Alternatives considered
- Stay on third-party kernels (do nothing). Rejected by the directive — it forecloses owning the
reasoning substrate and the ADR-0010 flywheel. Legitimately the safe default; if this ADR is rejected, this is what we keep, and Qwen2.5-Coder remains the local lead.
- Adopt the vendor vLLM fork as our serving path. Rejected — un-evolvable black box, bf16-only,
≥24 GB (won't fit theGB box), and gives us no ability to adjust the forward or quantize. Fails the "weights adjusted in future design" requirement.
- Train a Σ₀ model from scratch. Rejected for now — orders of magnitude more compute than we have;
bootstrapping from an Apache-2.0 looped-coder checkpoint gets a capable base for the cost of a modeling file + parity work.
- Build on Ouro instead of PLT. Not mutually exclusive — Ouro stays the registered recurrent-depth
research front.
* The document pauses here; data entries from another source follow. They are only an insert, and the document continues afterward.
{"formula": "SrSnO3", "sg": "No. 63", "xc": "r2SCAN meta-GGA", "d_max from Sr to its first coordination shell [Å]": 2.634}
{"formula": "SrMg3SnN4", "sg": "No. 8", "case": "(001)-plane biaxial strain: +0.75%", "xc": "HSE06 hybrid DFT", "d_max from Sr to its first coordination shell [Å]": 2.730, "strain along the (001) plane normal [%]": -0.770}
Simulation summary

Pb3 S5 Se1 Sn3 (Cm), Li_Sn (next to 4 S and 2 Se), 16.7% Li-doped
functional: r2SCAN+rVV10
calculated HOMO-LUMO gap: 0.000 eV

PLT is chosen as the bootstrap because a strong, permissively-licensed coder checkpoint already exists; a future ADR may converge the two looped families.
Evidence
| Claim | Evidence (file:line / commit / PR) | Confidence | Source |
|---|---|---|---|
HF repo ships weights + config + tokenizer but no modeling_*.py; auto_map wires only AutoConfig |
HF API siblings list (3 safetensors shards + index, no modeling.py); local config.json auto_map |
High | huggingface.co API + D:/hf-cache/.../config.json |
PLT =shared layers × plt_num_loops=2, cross-loop processing + gated mixed attention |
configuration_iquestpltcoder.py:20-95 (docstring) |
High | model repo |
| Arch params: hidden 5120, GQA 40/8, head_dim 128, SwiGLU/SiLU, RMSNorm, RoPE θ=500000, vocab 76800, ctx 131072, bf16 (~9B) | config.json |
High | model repo |
Vendor's only serving path is a custom vLLM fork (yxing-bj/vllm), bf16, no quant |
README.md serve command | High | model card |
On-box transformers load fails (Unrecognized configuration class … for AutoModelForCausalLM) → DONT_BUILD |
experiments/loopcoder_v2_4bit_probe.py; data/convergence/loopcoder-probe-log.jsonl |
High | this repo, 2026-06-29 |
| Adapter-only weight updates are the sanctioned future-weights path | ADR-0010 | High | repo ADR |
| Model plugs in as one interchangeable, evidence-gated registry entry | local-model-registry.js:130-148, #1597 |
High | repo |
| Σ₀ council exists and runs on real decisions | #1598, [[dogfood-loop-reliable-and-council-wired]] | High | repo |
| LoopCoder-V2 is Apache-2.0 (legal to fork weights) | local-model-registry.js:147 note; model card license |
Med | model card |
| Looped/recurrent depth is the Σ₀ Reason lever | [[sigma0-coder-spiral-consolidation]], [[ouro-adaptive-compute-gate]] | Med | repo research |